Tuesday, April 20, 2010
CAN DISASTERS BE TOO BIG TO FIX?
The annual conference of the American Planning Association, held last week in New Orleans, focused on the city’s recovery after flooding during Hurricane Katrina. Throughout the city were billboards advertising the new HBO series “Treme,” about people displaced by Katrina from an historic, but poor New Orleans neighborhood.
Saturating the television airways were clips of the series’ star, John Goodman, chewing out a British reporter who suggested New Orleans was past its prime and not worth saving – don’t save the city, its food or its music. Goodman ends up grabbing the guy’s microphone and heaving into the city’s rubble.
Goodman correctly shouts at the reporter that the destruction of the Mississippi Gulf Coast from Katrina five years ago was a natural disaster.
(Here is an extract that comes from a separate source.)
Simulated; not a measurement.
{"formula": "Re4Si7", "space_group": "Cm", "property": "relaxed structure and ground state", "method": {"name": "r²SCAN+D4", "program": "dft", "in_general": "The crystal is relaxed with density functional theory in a plane-wave PAW code, using r²SCAN+D4, with spin. That is r²SCAN, a meta-GGA functional, with the D4 correction for dispersion forces. DFT starts from a learned potential's guess (PET-MAD or PET-OMat) where that lies near the starting structure, and from the starting structure too where the guess goes far. A few collinear magnetic orders are tried wherever a moment survives, and the relaxation keeps the starting symmetry unless such an order lowers it. All this is at 0 K, for perfectly ordered crystals, without zero-point energy, spin–orbit coupling or a Hubbard U. D4 adds an attraction between pairs of atoms, whose strength goes by their elements, their numbers of neighbours and their estimated charges, and a term for triples. For many elements the pairs' strength can change abruptly with the number of neighbours, which put steps of up to 40 meV per atom in the energies of their measured crystals as we scaled the cells. Such steps turned up with Be, Na, Mg, K, Ca, Cr, Mn, Fe, Co, Ni, Rb, Sr, Tc, Ru, Pd, In, Sn, Cs, Ba, Eu, Re, Os, Tl and Pb, though seldom with some of them. Smaller ones, of up to about 7 meV per atom, also turned up with some of the other elements, most often Mo and W.", "caveats": ["The semiconductor called ReSi₂ lacks an eighth of that Si. This is Re₄Si₇, with those vacancies ordered."]}, "notes": ["The dispersion term of r²SCAN+D4 can change abruptly with an atom's number of neighbours. As we scaled measured crystals' cells, this put steps of up to 10 meV per atom in the energies of some with Re. We didn't check this crystal or its elements' references for such a step. One could make its cell and energy wrong."], "values": {"volume_Å3_per_atom": 13.57, "density_g_per_cm3": 10.47, "formation_energy_eV_per_atom": -0.454, "band_gap_eV": 0.0, "magnetic_order": "none"}, "structure": {"cell": {"a": 23.081, "b": 3.132, "c": 8.269, "beta": 92.77}, "sites": [["Re", "2a", 0, 0, 0], ["Re", "2a", 0.1162, 0, 0.8585], ["Re", "2a", 0.2455, 0, 0.7394], ["Re", "2a", 0.3711, 0, 0.6077], ["Re", "2a", 0.4972, 0, 0.4777], ["Re", "2a", 0.6223, 0, 0.3674], ["Re", "2a", 0.7462, 0, 0.2564], ["Re", "2a", 0.8706, 0, 0.1134], ["Si", "2a", 0.0382, 0, 0.2838], ["Si", "2a", 0.0774, 0, 0.5743], ["Si", "2a", 0.1728, 0, 0.1293], ["Si", "2a", 0.2035, 0, 0.4496], ["Si", "2a", 0.3288, 0, 0.3127], ["Si", "2a", 0.3415, 0, 0.8923], ["Si", "2a", 0.4528, 0, 0.1854], ["Si", "2a", 0.53, 0, 0.7792], ["Si", "2a", 0.5823, 0, 0.0718], ["Si", "2a", 0.6634, 0, 0.6756], ["Si", "2a", 0.7597, 0, 0.9701], ["Si", "2a", 0.7896, 0, 0.5451], ["Si", "2a", 0.9156, 0, 0.4157], ["Si", "2a", 0.9229, 0, 0.7966]], "relaxed_in": "r²SCAN+D4", "starting_structure": "a calculated one from the Materials Project", "before_relaxation": {"space_group": "Cm", "cell": {"a": 23.299, "b": 3.159, "c": 8.344, "beta": 92.85}, "sites": [["Re", "2a", 0, 0, 0], ["Re", "2a", 0.1162, 0, 0.8603], ["Re", "2a", 0.2461, 0, 0.7404], ["Re", "2a", 0.3714, 0, 0.6063], ["Re", "2a", 0.4967, 0, 0.479], ["Re", "2a", 0.6219, 0, 0.3702], ["Re", "2a", 0.746, 0, 0.2569], ["Re", "2a", 0.8705, 0, 0.114], ["Si", "2a", 0.0378, 0, 0.2848], ["Si", "2a", 0.0777, 0, 0.5751], ["Si", "2a", 0.1742, 0, 0.1253], ["Si", "2a", 0.2032, 0, 0.4507], ["Si", "2a", 0.3285, 0, 0.3119], ["Si", "2a", 0.3433, 0, 0.8905], ["Si", "2a", 0.4525, 0, 0.1844], ["Si", "2a", 0.5306, 0, 0.7798], ["Si", "2a", 0.5824, 0, 0.0745], ["Si", "2a", 0.6639, 0, 0.6784], ["Si", "2a", 0.7619, 0, 0.9712], ["Si", "2a", 0.7896, 0, 0.5455], ["Si", "2a", 0.9153, 0, 0.4139], ["Si", "2a", 0.9261, 0, 0.7871]]}}, "notes_on_the_results": {"notes": ["Relaxed Re₄Si₇: space group Cm, 22 atoms in the primitive cell, 13.57 Å³ per atom, 10.47 g/cm³", "Neighbours: Re1, Re3, Re4 and Re5 have 8 Si at 2.39 to 2.58 Å and 4 Re at 2.98 to 3.19 Å. Re2 has 8 Si at 2.47 to 2.59 Å and 4 Re (1 at 2.98, 2 at 3.13 and 1 at 3.19 Å). Re6 has 10 Si at 2.51 to 2.81 Å and 4 Re (1 at 3.05, 1 at 3.07 and 2 at 3.13 Å). Re7 has 8 Si at 2.40 to 2.54 Å and 4 Re (1 at 3.05, 2 at 3.13 and 1 at 3.16 Å). Re8 has 9 Si at 2.48 to 2.94 Å and 4 Re (2 at 3.13, 1 at 3.16 and 1 at 3.17 Å). Si1, Si4 and Si9 have 5 Re at 2.46 to 2.57 Å and 5 Si at 2.53 to 2.71 Å. Si2 has 5 Re (1 at 2.47, 2 at 2.53 and 2 at 2.57 Å) and 5 Si (1 at 2.53, 2 at 2.59 and 2 at 2.63 Å). Si3 has 5 Re (2 at 2.50, 1 at 2.54 and 2 at 2.81 Å) and 5 Si (2 at 2.64, 1 at 2.71 and 2 at 2.91 Å). Si5, Si7, Si10, Si12 and Si13 have 5 Re at 2.47 to 2.68 Å and 4 Si at 2.62 to 2.67 Å. Si6 has 4 Re (3 at 2.48 and 1 at 2.50 Å) and 4 Si (2 at 2.56 and 2 at 2.60 Å). Si8 has 5 Re (2 at 2.53, 1 at 2.57 and 2 at 2.59 Å) and 5 Si (2 at 2.59, 1 at 2.65 and 2 at 2.94 Å). Si11 has 4 Re (1 at 2.40, 2 at 2.48 and 1 at 2.77 Å) and 4 Si (2 at 2.56 and 2 at 2.91 Å). Si14 has 4 Re (1 at 2.39, 2 at 2.48 and 1 at 2.94 Å) and 4 Si (2 at 2.60 and 2 at 2.94 Å).", "Formation energy: −0.454 eV per atom, from hcp Re (space group P6_3/mmc) and Si (space group Fd-3m).", "Magnetism: no moments. No lower state came from starting with parallel spins.", "Band gap (r²SCAN+D4): none, as the valence and conduction bands overlap, by at least 0.04 eV. The density of states at the Fermi level, averaged over about 0.1 eV, is under 0.02 per eV per atom."]}, "run_times": {"this_calculation": ["The learned potential PET-MAD, first guess at the structure, which DFT may not use (22 atoms): 14 s on 4 vCPUs (AMD EPYC).", "r²SCAN+D4 single point, 5 runs (22 atoms): from 12 s (144 k-points, light settings) to 68 s (144 k-points, spin-polarised, light settings) on 16 vCPUs, summing to 2.5 min.", "r²SCAN+D4 relaxation (22 atoms, 144 k-points, 7 steps): 67 s on 16 vCPUs (Intel Xeon).", "r²SCAN+D4 single point with band energies, 3 runs (22 atoms, 225 k-points): from 14 s (bands at 15 k-points) to 1.8 min (bands at 301 k-points) on 16 vCPUs, summing to 2.5 min.", "Together these used 98 vCPU-minutes."]}}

The destruction of New Orleans was a manmade disaster (he actually used less polite.) Here’s a link to the YouTube video.
In their book “Clear As Mud,” Robert B. Olshanky, an urban planning professor at the University of Illinois, and Laurie A. Johnson, an urban planning consultant, document the run-up to this manmade disaster and what will be needed to put New Orleans back together. For years, government officials were warned that New Orleans’ levees were on the verge of breaking and people would drown like rats.
Goodman’s exchange with the pesty reporter was (more politely) replicated during an APA conference session. An out-of-town planner asked a similar question: Is it possible that it is just too expensive to rebuild New Orleans?
A panel of New Orleans activists and city officials, some of whom had seen their homes wash away when the water broke through defective levees, basically “ate the man’s face.”
Their point: Don’t question the money spent to restore New Orleans and return people to their homes. That question is not raised when rivers repeatedly flood Midwest cities, tornadoes tear apart neighborhoods, or when wildfires and earthquakes ravage California.
It’s going to take billions of dollars and many more years to put New Orleans and the Gulf Coast back together. Can we, as a nation, just walk away?
John Hardisty (Jack) retired in 2004 as the development services director for the city of Bakersfield, Calif. In 1952, a massive earthquake leveled most of Bakersfield’s downtown. Did anyone suggest the city wasn’t worth rebuilding?